Over the years, like so many procedural heroes before her, Brenda has meted out her own version of justice. Given a choice between using deception to extract a confession and performing a straightforward interrogation that could put a killer’s fate in the hands of a judge and jury, Brenda lies without apology. She allows gang members and mobsters to render their own verdicts on their former friends, and all too often they choose execution. The traditional rules of television celebrate this kind of behavior, making heroes of innovative problem-solvers and treating by-the-book types as paperwork-loving dullards.

In this final season, The Closer is challenging that tradition through attorney Peter Goldman, who’s collected a fat file of Brenda’s misdeeds and is suing her, the LAPD, and the city of Los Angeles for her “pattern of denying suspects their constitutional privilege to a fair trial.” Brenda’s protestations that these suspects were murderers and child-molesters—the TV cops’ time-honored scumbag defense—holds no sway with Goldman. “What one knows and what one can prove are two different things,” he tells her. “You don’t seem to get that.” Nor do most police procedurals, but The Closer is putting that convention on trial.

For a viewer, this is remarkably unsettling. In the real world, we’d cheer for Goldman; watching TV, we’re torn between supporting the heroine we’ve long thought of as a force for good, and the pesky weasel who, we realize, is probably in the right. In confronting her own unique kind of corruption, Brenda is redefining the notion of a good cop.
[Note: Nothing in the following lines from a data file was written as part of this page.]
Computed values

## hexagonal SrCdSn (P6$_{3}$mc)
DFT-PBE results
E$_{form}$: -0.54 eV atom⁻¹

## monoclinic ordered ZnSiAs$_{0.5}$P$_{1.5}$ (C2)
r²SCANh results
mean atomic volume: 19.5 Å³ per atom

## LuSiNS2 (P21)
DFT-HSE06 results
mean atomic volume: 17.6 Å³ per atom

## rock-salt MgS (Fm-3m)
DFT-PBE results
mean atomic volume: 17.9 Å³ per atom
experiment: volume = 17.61 Å³/atom (diffraction)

DFT results

LaAgTiO₄ (P4/nmm, tetragonal) (pressurized to 12 GPa) was studied in hybrid DFT (HSE06), where its volume equals 12.3 Å³/atom. As measured, LaAgTiO4 (P4/nmm) at ambient pressure has a volume of 13.31 Å³/atom (diffraction).
Within DFT (LDA), Hf₂STe₃ (P3̄m1, trigonal) (remark: doubtful: it includes the strain energy of another functional's geometry) is found to have a formation energy of -1.00 eV/atom.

She can’t be bribed or bought, but she does take liberties, assigning herself powers she’s not entitled to. Sedgwick’s portrayal of a woman who is suddenly becoming aware of her own shortcomings is truly remarkable.
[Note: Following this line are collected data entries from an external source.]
Calculated properties

Ag4Se5Sn2 (R-3m, no. 166) was studied in r2SCAN+rVV10, where its intraband plasma frequency equals 2.45 eV, its r.m.s. Fermi speed equals 3.44 ×10⁵ m/s, its ρλ equals 30.3 ×10⁻¹⁶ Ω m², its min. plasma freq. equals 1.21 eV, its largest principal value of ωp equals 2.87 eV and its ρ0λ along the best axis equals 22.5 ×10⁻¹⁶ Ω m².
Within r2SCAN+SOC, SrMn2C2 (I4/mmm) is found to have a magnetocrystalline anisotropy energy per unit volume of 2.23 MJ/m³ and a MCA energy of 0.47 meV per magnetic atom.
I6In2NaPm (R3, no. 146) was studied in r2SCAN+rVV10, where its electron mass m* in the basal (ab) plane equals 3.1 m_0 and its me* along c equals 1.7 m_0.
TaV4Mn5 (P4/mmm) was studied in r²SCAN, where its stiffness coefficient c11 equals 226 GPa, its stiffness coefficient c12 equals 38.7 GPa, its stiffness coefficient c13 equals 70.1 GPa, its stiffness coefficient c33 equals 151 GPa, its stiffness coefficient c44 equals 86.9 GPa and its stiffness coefficient c66 equals 74.0 GPa.
InO4V (C2/m, no. 12) was studied in r2SCAN shifted to the HSE06 gap, where its long-wavelength refractive index equals 2.20, its high-frequency relative permittivity equals 4.84, its n(589 nm) equals 2.31, its static electronic birefringence equals 0.239, its birefringence at 589 nm equals 0.333 and its Abbe's number equals 13.
Tl4OF2 (I-42m) was studied in r2SCAN+rVV10, where its cell volume per atom equals 22 Å³/atom.
Within r²SCAN, LaMn3Ge2 (P63/mmc) is found to have a G-modulus of 33.8 GPa, an elastic modulus (E) of 87.9 GPa, a Poisson coefficient of 0.30, a density of 6.46 g cm⁻³, an incompressibility K of 73.6 GPa and a universal elastic anisotropy index of 0.60.
AgTa2Te4 (Pm, no. 6) was studied in r2SCAN+rVV10, where its imaginary part of the interband dielectric function at 0.5 eV equals 16, its imaginary part of the interband dielectric function at 0.75 eV equals 14, its imaginary part of the interband dielectric function at 1 eV equals 14, its imaginary part of the interband dielectric function at 1.25 eV equals 11, its imaginary part of the interband dielectric function at 1.5 eV equals 8.8 and its imaginary part of the interband dielectric function at 2 eV equals 9.6.
BiIRa2 (R-3m, no. 166) was studied in r2SCAN+rVV10, where its formation energy per atom equals -1.5 eV atom⁻¹.
Within r²SCAN, FH2O2Y (P21/m, no. 11) is found to have a cell volume per atom of 10 Å³/atom.
GaSnTi4 (C2/m, no. 12) was studied in r²SCAN, where its per-atom electron population of the occupied Ti(3d) states equals 2.9, its occupied Ti 3d band centre relative to EF equals -1.26 eV, its per-atom electron population of the occupied Ga(4s) states equals 1.2, its occupied Ga 4s band centre relative to EF equals -6.74 eV, its per-atom electron population of the occupied Ga(4p) states equals 2.6 and its occupied Ga 4p band centre relative to EF equals -2.68 eV.
honeycomb layered Co2Na3O6Sb was studied in r2SCAN+U, where its Sb quadrupolar coupling constant CQ (absolute value) equals 37.0 MHz and its highest Sb NQR frequency equals 10.8 MHz.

I suspect the critical establishment withholds its respect from The Closer because it’s more female than most quality television these days. Take a look at the upper reaches of the AV Club’s list of “best TV shows of the ’00s” (a ranking that, even allowing for some idiosyncratic selections, is pretty representative of the critical consensus), and you’ll detect a distinct whiff of testosterone. Brenda is an island of pink in that sea of blue—a purse-carrying, lipstick-wearing, girly girl at that. But she’s also becoming fashionably gray. In an age of anti-heroes, Brenda is the most complex of them all: corrupted by a drive to do good, but forced to consign her own fate to a forum she treats with disdain—the courtroom.

One hundred episodes in, I have no idea if Brenda Leigh Johnson will end up in a jail cell or in the police chief’s office. And the best part is, I don’t know which she deserves.